In this following, I'll assume that the drop maintains a spherical shape. Otherwise, the math will get horrendous, and one probably can't get an analytical solution.
The surface area of a sphere is given by:
S = 4*pi*r^2
The mass of a sphere of density D is simply the volume times the density. The volume of a sphere with radius r is given by:
V = 4/3 * pi * r^3,
so the mass is given by:
M = 4/3 * pi * r^3 * D.
We know that the drop gains mass according to:
dM/dt = k*S = k*4*pi*r^2
Substitute the expression for the mass as a function of radius into this differential equation:
4/3*pi*D*d(r^3)/dt = k*4*pi*r^2
Simplifying, we get:
d(r^3)/dt = 3*k*r^2/D
let u = r^3
du/dt = 3*k*u^(2/3)/D
u^(-2/3) du = 3*k/D dt
Integrate this to obtain
3(u^1/3 -u0^1/3) = 3*k*(t-t0)/D
where u0 and t0 are the constants of integration, and in this problem, we can let t0 = 0.
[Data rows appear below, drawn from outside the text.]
Computed values

FrCmPo₂ (#166) by r²SCAN+rVV10 → average QTAIM atomic volume of Fr 46.0 Å3, mean Bader volume per curium atom 23.7 Å3, average QTAIM atomic volume of Po 52.7 Å3
YAuGa2 (Cmcm) by r²SCAN → average QTAIM atomic volume of Y 15.6 Å3, average QTAIM atomic volume of Au 25.0 Å3, average QTAIM atomic volume of Ga 17.8 Å3
YCo₄Si₆ (yttrium cobalt silicide) (#121) by r²SCAN → average QTAIM atomic volume of Y 13.5 Å3, average QTAIM atomic volume of Co 13.0 Å3, average QTAIM atomic volume of Si 14.0 Å3
Sr₂GaBiAs (strontium gallium bismuth arsenide) (#11) by r²SCAN+rVV10 → average QTAIM atomic volume of Sr 21.7 Å3, average QTAIM atomic volume of Ga 26.0 Å3, average QTAIM atomic volume of Bi 51.1 Å3, average QTAIM atomic volume of As 38.9 Å3
Ag₃Te (silver telluride) (#221) by r²SCAN → average QTAIM atomic volume of Ag 18.4 Å3, average QTAIM atomic volume of Te 25.4 Å3
Ba2Ir2Sn (C2/c) by r²SCAN → average QTAIM atomic volume of Ba 26.3 Å3, average QTAIM atomic volume of Ir 28.0 Å3, average QTAIM atomic volume of Sn 26.8 Å3
intermetallic LiMg₃Rh₂ (#164) by r²SCAN → average QTAIM atomic volume of Li 3.5 Å3, average QTAIM atomic volume of Mg 6.3 Å3, average QTAIM atomic volume of Rh 35.2 Å3
Rb₂Cd₃(SO₄)₃(OH)₂·2H₂O (#36) by r²SCAN → average QTAIM atomic volume of Rb 26.6 Å3, average QTAIM atomic volume of Cd 14.8 Å3, average QTAIM atomic volume of H 2.0 Å3, average QTAIM atomic volume of S 3.5 Å3, average QTAIM atomic volume of O 16.4 Å3
K₂Pb₂Te₂S (#12) by r²SCAN+rVV10 → average QTAIM atomic volume of K 23.1 Å3, average QTAIM atomic volume of Pb 34.5 Å3, average QTAIM atomic volume of Te 52.7 Å3, average QTAIM atomic volume of S 36.8 Å3
La3Mg3Ir (Fd-3m) by r²SCAN → average QTAIM atomic volume of La 28.5 Å3, average QTAIM atomic volume of Mg 29.9 Å3, average QTAIM atomic volume of Ir 35.8 Å3
intermetallic RuRhIn₂ (#123) by r²SCAN → average QTAIM atomic volume of Ru 18.0 Å3, average QTAIM atomic volume of Rh 17.9 Å3, average QTAIM atomic volume of In 14.8 Å3
Sr2EuCu2RuO8 (P4/mmm) by r²SCAN+U → average QTAIM atomic volume of Sr 16.3 Å3, average QTAIM atomic volume of Eu 14.1 Å3, average QTAIM atomic volume of Cu 9.4 Å3, average QTAIM atomic volume of Ru 9.4 Å3, average QTAIM atomic volume of O 12.1 Å3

| Crystal | Space group | Case | experimental value | Method | Calculated Eg [eV] |
|---|---|---|---|---|---|
| NaLiBe₂Sb₂ | #164 | uniaxial [112̄0] strain of +1.2% | - | evGW0@r2SCAN | 1.60 |
| fluorite-type LaH₂ | #225 | biaxially strained by +2% in the (110) plane | unstrained LaH2 (Fm-3m): band gap 0 eV (metallic, no gap) | r²SCAN | 0.00 |
| hexagonal Ge₂Bi₂Te₅ | - | - | - | rVV10 | 0.56 |
| Ti₈PbGe₃ | #44 | - | - | HSE06 | 0.00 |
| Cd2ZnSe3 | P3m1 | - | Cd2ZnSe3 (alloy, P63mc): band gap 1.99 eV (295 K, photoluminescence) | mTASK | 2.25 |
| Y₂Ga₂AlN₅ | #166 | using the Y₂Sc₂AlN₅ cell parameters | - | HSE06 | 2.06 |
| PbCdSe2 | R3m | - | - | HSE06 | 1.69 |
| Zr2TiS5Se | Cm | - | - | r2SCAN+rVV10 | 0.69 |
| MgCdSeS | #25 | biaxially strained by -2.25% in the (001) plane | - | HSE03 | 1.31 |
| half-Heusler ScPtSb | - | - | - | PBEsol | 0.67 |
| NiCuSn4 | P4/mmm | - | - | LDA | 0.00 |
| Zr3SnO8 | P-43m | - | - | HSE12s+SOC | 6.17 |
| In₂GaAuO₆ | #2 | - | - | HSE06 | 3.04 |
| PtPdCoNi | #74 | - | - | HSE06 | 0.00 |
| W₂Mo | #63 | - | - | LAK | 0.00 |
| LiSr₂NS | #123 | - | - | MN12-SX | 1.08 |
| K₂NaPO₄ | #82 | - | - | r²SCAN | 4.84 |
| ZrTaSi2 | P21/m | - | - | HISS | 0.00 |
| CdSO₄ | #63 | using the CaSO₄ cell parameters | - | LDA | 2.85 |
| M'-LuTaO₄ | - | biaxially strained by +2.4% in the (100) plane | - | DD-RSH-CAM | 7.16 |
| Ti3Co2Cu | P4/mmm | -1.5% biaxial strain in the (001) plane | - | PBEsol | 0.00 |
| W₃Al₂ | #127 | using the Ta₃Al₂ cell parameters | - | HISS+SOC | 0.00 |
| WSn₃S₅Se₃ | #6 | - | - | HISS | 0.00 |
| Si₃GeTe₄I₄ | #1 | biaxially strained by -0.75% in the (010) plane | - | r2SCAN+rVV10 | 0.99 |
| ScGeSb | #129 | - | - | HISS | 0.00 |
| Sn₂Pb₂S₂TeSe | #6 | uniaxial [100] strain of +1.2% | - | evGW0@r2SCAN | 1.06 |
| 2H-WS₂ | - | uniaxial [11̄00] strain of +2% | unstrained WS2 (2H, P63/mmc): band gap 1.4 eV (bulk, indirect) | r2SCAN+rVV10 | 1.09 |
| HfTi₄S₁₀ | #12 | - | - | GW (G0W0 from r2SCAN) | 0.98 |
| GaAl2P3 | I-4m2 | - | - | PBE0 | 2.91 |
| SiAsS | #2 | uniaxial [100] strain of +1.2% | - | DD-r2SCANH | 2.27 |
| Sb2S2Se | R-3m | at 1.5 GPa | Sb2S2Se (alloy, Pnma): band gap 1.42 eV (film, optical transmission) | r2SCAN+D3(BJ) | 0.49 |
| SrHfN2 | R-3m | on the lattice of CaHfN2 | - | TASK | 1.11 |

Substituting back for u and simplifying:
r - r0 = k*t/D
r(t) = k*t/D + r0
This gives the radius as a function of time, which is the desired result.
In the absence of friction and neglecting the change in gravitational acceleration as a function of height, the drop would have a constant acceleration of g (9.807 m/s^2). If we include air friction (and continue to assume a spherical raindrop) then the net acceleration is:
a = g - 0.5 * C * D * A * v^2/M
where C is the drag coefficient (= 1/2 for a sphere),
A is the cross sectional area
M is the mass
v is the velocity
D is the density
Substituting expressions for the mass and area in terms of the radius, we get:
a = g - (0.5 * C * D * pi * r^2 * v^2)/(4/3 * pi * r^3 * D)
a = g - 3/8 * C * v^2/r
if C = 0.5 (for a sphere)
a(t) = dv(t)/dt = g - (3*v(t)^2)/(16*r(t))
From here, one would need to substitute the expression derived previously for r as a function of t, solve the differential equation to find v(t), then take the derivative of v(t) with respect to t to get a(t) in terms of t. This is straightforward, but involves some tedious algebra that I'm not inclined to do at the moment!